In retrospect, the roots of current Democratic despond go all the way back to the way Mr. Obama ran for president. Again and again, he defined America’s problem as one of process, not substance — we were in trouble not because we had been governed by people with the wrong ideas, but because partisan divisions and politics as usual had prevented men and women of good will from coming together to solve our problems. And he promised to transcend those partisan divisions.When are we going to see the fight?
This promise of transcendence may have been good general election politics, although even that is questionable: people forget how close the presidential race was at the beginning of September 2008, how worried Democrats were until Sarah Palin and Lehman Brothers pushed them over the hump. But the real question was whether Mr. Obama could change his tune when he ran into the partisan firestorm everyone who remembered the 1990s knew was coming. He could do uplift — but could he fight?

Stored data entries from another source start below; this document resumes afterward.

Properties predicted by machine learning (not first-principles results)

Calculations on tantalum sodium oxynitride glass (Ta0.78Na0.22O1.325N0.49) with ML-r2SCAN+rVV10 (remark: a learned potential made the glass) yield a per-atom formation energy of -2.46 eV/atom.
With ML-r2SCAN+rVV10, we obtain for strontium hafnium oxynitride glass (Sr0.73Hf0.27O1.159N0.074) (remark: a learned potential made the glass) a per-atom formation energy of -3.18 eV/atom.
With ML-r2SCAN+rVV10, we obtain for In–Ge–Se glass (7 at.% In, 20 at.% Ge and 73 at.% Se) (remark: a learned potential made the glass) a per-atom formation energy of -0.19 eV/atom.
With ML-r2SCAN+rVV10, we obtain for yttrium phosphorus oxynitride glass (Y0.82P0.18O0.84N0.56) (remark: a learned potential made the glass) a per-atom formation energy of -2.83 eV/atom.
With ML-r2SCAN+rVV10, we obtain for amorphous Nb54Sr30Cu9Al7 oxide (remark: a learned potential made the glass) a per-atom formation energy of -2.97 eV/atom.
With ML-r2SCAN, we obtain for glassy Fe–B–P (76 at.% Fe, 16 at.% B and 8 at.% P) (remark: a learned potential made the glass) a per-atom formation energy of -0.03 eV/atom.
With ML-r2SCAN, we obtain for glassy Fe–Zr–Ni–Si (81 at.% Fe, 9 at.% Zr, 6 at.% Ni and 4 at.% Si) (remark: a learned potential made the glass) a per-atom formation energy of 0.04 eV/atom.
With ML-r2SCAN+rVV10, we obtain for Bi0.62La0.22W0.16Ox glass (remark: a learned potential made the glass) a per-atom formation energy of -2.04 eV/atom.
With ML-r2SCAN+rVV10, we obtain for Ge–Sb–Te glass (28 at.% Ge, 19 at.% Sb and 53 at.% Te) (remark: a learned potential made the glass) a per-atom formation energy of 0.05 eV/atom.
Calculations on LaScOx glass (La:Sc = 52:48) with ML-r2SCAN+rVV10 (remark: a learned potential made the glass) yield a per-atom formation energy of -3.75 eV/atom.
Calculations on amorphous Sc75H25 oxide with ML-r2SCAN+rVV10 (remark: a learned potential made the glass) yield a per-atom formation energy of -3.41 eV/atom.
Calculations on lanthanum calcium oxynitride glass (La0.7Ca0.3O0.54N0.54) with ML-r2SCAN+rVV10 (remark: a learned potential made the glass) yield a per-atom formation energy of -2.26 eV/atom.
Calculations on amorphous Y80Zn20 oxynitride with 60% N with ML-r2SCAN+rVV10 (remark: a learned potential made the glass) yield a per-atom formation energy of -2.21 eV/atom.
Calculations on amorphous C68Y15Ti12Al5 oxide with ML-r2SCAN+rVV10 (remark: a learned potential made the glass) yield a per-atom formation energy of -2.63 eV/atom.
Calculations on aluminum lanthanum hafnium tungsten oxynitride glass (Al0.4La0.32Hf0.17W0.11O1.23N0.347) with ML-r2SCAN+rVV10 (remark: a learned potential made the glass) yield a per-atom formation energy of -2.94 eV/atom.
With ML-r2SCAN+rVV10, we obtain for Si0.51Al0.2Mg0.18Ga0.11Ox glass (remark: a learned potential made the glass) a per-atom formation energy of -2.90 eV/atom.
With ML-r2SCAN+rVV10, we obtain for aluminum silicon oxynitride glass (Al0.56Si0.44O1.167N0.369) (remark: a learned potential made the glass) a per-atom formation energy of -2.58 eV/atom.
With ML-r2SCAN+rVV10, we obtain for silicon boron oxynitride glass (Si0.95B0.05O0.79N0.79) (remark: a learned potential made the glass) a per-atom formation energy of -1.88 eV/atom.
Calculations on Si0.54Ba0.33Zn0.13Ox glass with ML-r2SCAN+rVV10 (remark: a learned potential made the glass) yield a per-atom formation energy of -2.99 eV/atom.
With ML-r2SCAN, we obtain for glassy Co–Fe–P (64 at.% Co, 24 at.% Fe and 12 at.% P) (remark: a learned potential made the glass) a per-atom formation energy of -0.04 eV/atom.
With ML-r2SCAN+rVV10, we obtain for Ga–Zn–Te glass (26 at.% Ga, 5 at.% Zn and 69 at.% Te) (remark: a learned potential made the glass) a per-atom formation energy of -0.19 eV/atom.
Calculations on amorphous La31Ti28Si22Te19 oxide with ML-r2SCAN+rVV10 (remark: a learned potential made the glass) yield a per-atom formation energy of -2.98 eV/atom.
Calculations on amorphous Sc51B29Si20 oxynitride with 32% N with ML-r2SCAN+rVV10 (remark: a learned potential made the glass) yield a per-atom formation energy of -2.65 eV/atom.
Calculations on silicon boron lanthanum oxynitride glass (Si0.47B0.31La0.22O1.177N0.372) with ML-r2SCAN+rVV10 (remark: a learned potential made the glass) yield a per-atom formation energy of -2.57 eV/atom.
Calculations on glassy Co–Bi–Hf (59 at.% Co, 21 at.% Bi and 20 at.% Hf) with ML-r2SCAN (remark: a learned potential made the glass) yield a per-atom formation energy of 0.06 eV/atom.
With ML-r2SCAN+rVV10, we obtain for silicon boron magnesium oxynitride glass (Si0.65B0.22Mg0.13O0.292N0.978) (remark: a learned potential made the glass) a per-atom formation energy of -1.43 eV/atom.
With ML-r2SCAN+rVV10, we obtain for W0.41Nb0.34Ta0.21Pb0.04Ox glass (remark: a learned potential made the glass) a per-atom formation energy of -2.54 eV/atom.
Calculations on amorphous Si54Mg21Ti15Lu10 oxynitride with 20% N with ML-r2SCAN+rVV10 (remark: a learned potential made the glass) yield a per-atom formation energy of -2.71 eV/atom.
Calculations on tantalum barium oxynitride glass (Ta0.84Ba0.16O1.427N0.555) with ML-r2SCAN+rVV10 (remark: a learned potential made the glass) yield a per-atom formation energy of -2.60 eV/atom.
Calculations on Ti–W–Si glass (33 at.% Ti, 7 at.% W and 60 at.% Si) with ML-r2SCAN (remark: a learned potential made the glass) yield a per-atom formation energy of -0.27 eV/atom.
Calculations on amorphous Si92Hf8 oxynitride with 16% N with ML-r2SCAN+rVV10 (remark: a learned potential made the glass) yield a per-atom formation energy of -2.65 eV/atom.
Calculations on amorphous Zn74Ga17Sn5Ni4 oxide with ML-r2SCAN+rVV10 (remark: a learned potential made the glass) yield a per-atom formation energy of -1.65 eV/atom.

ML-DFT-HSE06 gives the point defect H_i in triclinic Ca2O10Si2SnTi (P-1) (remark: further charges may be stable) a (+1/0) thermodynamic transition level above the valence band edge of 3.84 eV.
ML-r2SCAN+rVV10 with HSE06 band edges predicts that the point defect Cl_S in orthorhombic tin(II) sulfide (Pnma) (remark: further charges may be stable) has a (+1/0) thermodynamic transition level above the valence band edge of 1.16 eV.
ML-r2SCAN with HSE06 band edges gives the point defect H_i in tetragonal BaCu2O2 (I4_1/amd) (remark: further charges may be stable) a (+1/0) thermodynamic transition level above the valence band edge of 1.79 eV.
ML-DFT-HSE06 gives Sn on O's site in TiO2 (Pbcn) (remark: further charges may be stable) a (+1/0) thermodynamic transition level above the valence band edge of 3.43 eV.
ML-DD-RSH-CAM gives Ho replacing Ni in nickel oxide (P4_2/mbc, No. 135) (remark: further charges may be stable; 4f levels left out) a (+1/0) thermodynamic transition level above the valence band edge of 4.41 eV.
ML-DFT-HSE06 gives the point defect Ca_Ag in tetragonal AgCuSiTe4Zn (I-4) (remark: further charges may be stable) a (+1/0) thermodynamic transition level above the valence band edge of 0.96 eV.
ML-DFT-HSE06 gives the point defect C_i in monoclinic MnV4H5C4O3 (P2_1/c) (remark: further charges may be stable) a (+1/0) thermodynamic transition level above the valence band edge of 0.72 eV.
ML-DFT-HSE06 gives Ir on Si's site in Ra2SiSe4 (Ama2) (remark: further charges may be stable) a (+1/0) thermodynamic transition level above the valence band edge of 1.00 eV.
ML-DFT-HSE06 predicts that B on Si's site in Cu2BeSiSe4 (I-42m) (remark: further charges may be stable) has a (+1/0) thermodynamic transition level above the valence band edge of 0.01 eV.
ML-DFT-HSE06 gives interstitial Ti in Ba2TiS4 (P21/m) (remark: further charges may be stable) a (+1/0) thermodynamic transition level above the valence band edge of 2.69 eV.
ML-DFT-HSE06 gives the point defect Sr_Ag in tetragonal AgCd2GaS4 (I-42m) (remark: further charges may be stable) a (+1/0) thermodynamic transition level above the valence band edge of 2.10 eV.
ML-DD-RSH-CAM gives interstitial H in PtS2 (R-3m) (remark: further charges may be stable) a (+1/0) thermodynamic transition level above the valence band edge of 1.25 eV.
ML-DFT-HSE06 gives N vacancy in Ba4B2ON4 (Cmce) (remark: further charges may be stable) a (+1/0) thermodynamic transition level above the valence band edge of 3.07 eV.
ML-DFT-HSE06 gives interstitial N in MgSi7N10 (Pc) (remark: further charges may be stable) a (+1/0) thermodynamic transition level above the valence band edge of 1.49 eV.
ML-DFT-HSE06 predicts that the point defect Sr_Zn in tetragonal Ni2S4SrZn (I-42m) (remark: further charges may be stable) has a (+1/0) thermodynamic transition level above the valence band edge of 0.16 eV.
ML-DFT-HSE06 predicts that F on O's site in Ce2O2Te (I4/mmm) (remark: further charges may be stable) has a (+1/0) thermodynamic transition level above the valence band edge of 1.50 eV.
ML-DFT-HSE06 predicts that the point defect F_O in monoclinic magnesium diphosphate (C2/m) (remark: further charges may be stable) has a (+1/0) thermodynamic transition level above the valence band edge of 4.82 eV.
ML-DD-RSH-CAM gives the point defect C_O in tetragonal Ba2NbO6Tl (I4/m) (remark: further charges may be stable) a (+1/0) thermodynamic transition level above the valence band edge of 3.35 eV.
ML-r2SCAN with HSE06 band edges gives the point defect Al_Zn in tetragonal zinc germanate (I-42d) (remark: further charges may be stable) a (+1/0) thermodynamic transition level above the valence band edge of 3.92 eV.
ML-r2SCAN+rVV10 with HSE06 band edges predicts that Br on S's site in TlNdS2 (R-3m) (remark: further charges may be stable; 4f levels left out) has a (+1/0) thermodynamic transition level above the valence band edge of 2.10 eV.
ML-r2SCAN with HSE06 band edges predicts that Ba on Sr's site in Sr(NO3)2 (Pa-3) (remark: further charges may be stable) has a (+1/0) thermodynamic transition level above the valence band edge of 1.08 eV.
ML-r2SCAN with HSE06 band edges predicts that the point defect Li_Sr in orthorhombic GeS4Sr2 (Pnma) (remark: further charges may be stable) has a (+1/0) thermodynamic transition level above the valence band edge of 0.69 eV.
ML-DFT-HSE06 predicts that Sb on Sn's site in Ag2BeSnSe4 (I-4) (remark: further charges may be stable) has a (+1/0) thermodynamic transition level above the valence band edge of 0.91 eV.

So far the answer has been no.
Adam Green, co-founder of the Progressive Change Campaign Committee (PCCC) and an outspoken critic of the White House, said liberal anger has less to do with fears of a Clintonian move to the middle by Obama and more with a misreading of the election results by the administration.(via Americablog)
“It’s less ‘Oh no, they’re triangulating,’ and more ‘Boy, their political instincts are really stupid,’ ” said Green, who along with other liberals has blasted the White House for suggesting it would compromise with Republicans on expiring tax cuts.
The White House “fundamentally” doesn’t get that “the only way to get Republicans to deal in good faith is to fight them, crush them and teach a lesson that if Republicans are on the wrong side of an issue there will be consequences ... so it makes sense to negotiate,” Green said.
“Right now, every time Republicans are on the opposite side of an issue from the public, it’s the Democrats who cave and talk about ‘compromise.’ It’s ridiculous.”